Earlier this week, a Canadian Member of Parliament “showed up” (if you’ll pardon the expression) in the virtual House of Commons – an online meeting of our nation’s legislators – without clothing.
He claims it was accidental, and I’m not going to judge that one way or the other. You can read the news articles for yourself.
But it got me thinking about how God sees us.
We in western culture tend to like to dress to impress, and sometimes dress for the role we play, even if that means, in this age of online meetings, wearing something formal on top while wearing track pants (or less) on the bottom, which will not be seen (apparently, unless you’re that Member of Parliament!).
There was a time when church-goers would wear their “Sunday best”. Whether that was because of societal pressure, common tradition, or because they believed that giving God their best in worship included their dress code, one cannot be certain.

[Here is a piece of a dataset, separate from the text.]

First-principles data

## hexagonal Ti₅Si₃
r²SCAN-L results
formation energy: -0.73 eV per atom
experiment: formation enthalpy = -580 kJ/mol (298 K)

Nowadays, the garb worn to church tends to be a combination of what’s comfortable and what’s acceptable. If you’re limiting your worship attendance to online, you might be going to church in your pajamas, or in The Altogether! And that’s okay. Because while people may judge (though they shouldn’t), God does not – or so we surmise.

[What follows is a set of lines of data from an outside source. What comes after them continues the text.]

DFT results

WC run on B1 In1 N2 in P-6m2 finished: calculated VBM–CBM gap = 0.00 eV
PBEsol run on As1 Bi4 I1 O4 in C2/m, uniaxial strain ε = +1.5% along [001] finished: calculated VBM–CBM gap = 0.00 eV
r2SCAN run on Sn3Ge4Si3 in Cm, -3% biaxial strain in the (001) plane, other dimensions held finished: calculated VBM–CBM gap = 0.00 eV
PBEsol run on Ce1 O1 Te1 in F-43m finished: calculated VBM–CBM gap = 0.71 eV
PBEsol run on As1 Cs1 Fe2 Si1 in I4mm, (001) plane strained biaxially by +1.5% finished: calculated VBM–CBM gap = 0.00 eV
PBE run on Ca2Sn in Pnma, +2.25% shear strain between [010] and [100] finished: calculated VBM–CBM gap = 0.00 eV [experimental value: unstrained Ca2Sn (Pnma): band gap 0.9 eV (298 K, from conductivity slope or optical absorption edge, not stated which)]
r2SCAN+rVV10 run on S3 Se7 Sn5 in Cm finished: calculated VBM–CBM gap = 0.76 eV
HSE06@PBE run on Hf2SnO6 in P-3m1 finished: calculated VBM–CBM gap = 4.16 eV
HSE06 run on Cd1 O2 Pb1 in P4mm finished: calculated VBM–CBM gap = 2.48 eV
r2SCAN run on Mo1 O12 W3 in Pmm2, +3% strain along [010], no Poisson relaxation finished: calculated VBM–CBM gap = 0.63 eV
r2SCAN+D3(BJ) run on cubic barium dichloride in Fm-3m finished: calculated VBM–CBM gap = 6.05 eV
HSE06@PBE run on Ga2Al2SnO8 in C2/m finished: calculated VBM–CBM gap = 4.80 eV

I think if there is one reason why we should not be too concerned with what people wear to worship (or wear, generally), it’s that God knows what we look like naked. He sees all of us: our beauty, our flaws, our inside and our outside. And he is still head-over-heels in love with us.

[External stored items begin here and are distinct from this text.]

Simulation summary

* trigonal Cs4Au6S5 (P31m), -1.5% axial strain in the [11-20] direction: DFT (PBEsol) lattice parameter along the a axis 10.22 Å, c-axis lattice parameter 5.357 Å, mass per unit volume 6.489 g/cc, nearest-neighbor distance averaged over all atoms 2.618 Å, distance from cesium to the closest atom in its first coordination shell 3.471 Å, maximum first-shell bond length around cesium 4.437 Å [expt.: unstrained Cs4Au6S5 (P31m): a = 10.243, c = 5.29 Å (diffraction)]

Crystal & Space group & Theory & Density of states within about 0.2 eV of the Fermi level [states/eV per atom] \\
\hline
Zr2NbN3 & Immm & DFT (PBE) & 0.358 \\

Calculated properties

Crystal, Space group, Functional, Result
Zr₂O₉As₂, No. 12, r²SCAN, crystallographic density Dx 4.26 g/cc; energy above the convex hull of competing phases -18 meV/atom; E_coh 5.71 eV atom⁻¹
Cs2PdSb2, Cmcm, r2SCAN+rVV10, crystallographic density Dx 5.53 g/cc; energy above the convex hull of competing phases 159 meV/atom; E_coh 2.77 eV atom⁻¹; density of states at the Fermi level 0.85 per eV per atom
ReW₂La₂SrN₉, No. 2, r²SCAN, crystallographic density Dx 6.53 g/cc; energy above the convex hull of competing phases 30 meV/atom
CuMg6Ni11O18, P1, r2SCAN+U, crystallographic density Dx 5.73 g/cc; energy above the convex hull of competing phases 16 meV/atom
HgNa₂Te, No. 225, r2SCAN+rVV10, crystallographic density Dx 5.83 g/cc; energy above the convex hull of competing phases 64 meV/atom; E_coh 2.14 eV atom⁻¹
Ta35AgTe5Se5, I4, r2SCAN+rVV10, crystallographic density Dx 13.32 g/cc; energy above the convex hull of competing phases 49 meV/atom; E_coh 7.20 eV atom⁻¹; density of states at the Fermi level 0.64 per eV per atom
ordered SbTe₀.₅Se₁.₅, No. 11, r2SCAN+rVV10, crystallographic density Dx 5.77 g/cc; E_coh 2.89 eV atom⁻¹
Sn₃Pt₂Mg, No. 115, r²SCAN, crystallographic density Dx 9.86 g/cc; energy above the convex hull of competing phases -3 meV/atom; E_coh 4.42 eV atom⁻¹; density of states at the Fermi level 0.28 per eV per atom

When it comes to “dress to impress”, we don’t need to do that with our Creator. He knows exactly what we look like without our suit from Rosen, our blouse from Laura, or our t-shirt from Walmart. And he loves us.
So if you’re going to clothe yourself to impress God or anybody else, try this: “Don’t be concerned about the outward beauty of fancy hairstyles, expensive jewelry, or beautiful clothes. You should clothe yourselves instead with the beauty that comes from within, the unfading beauty of a gentle and quiet spirit, which is so precious to God” (1 Peter 3.3-4, NLT).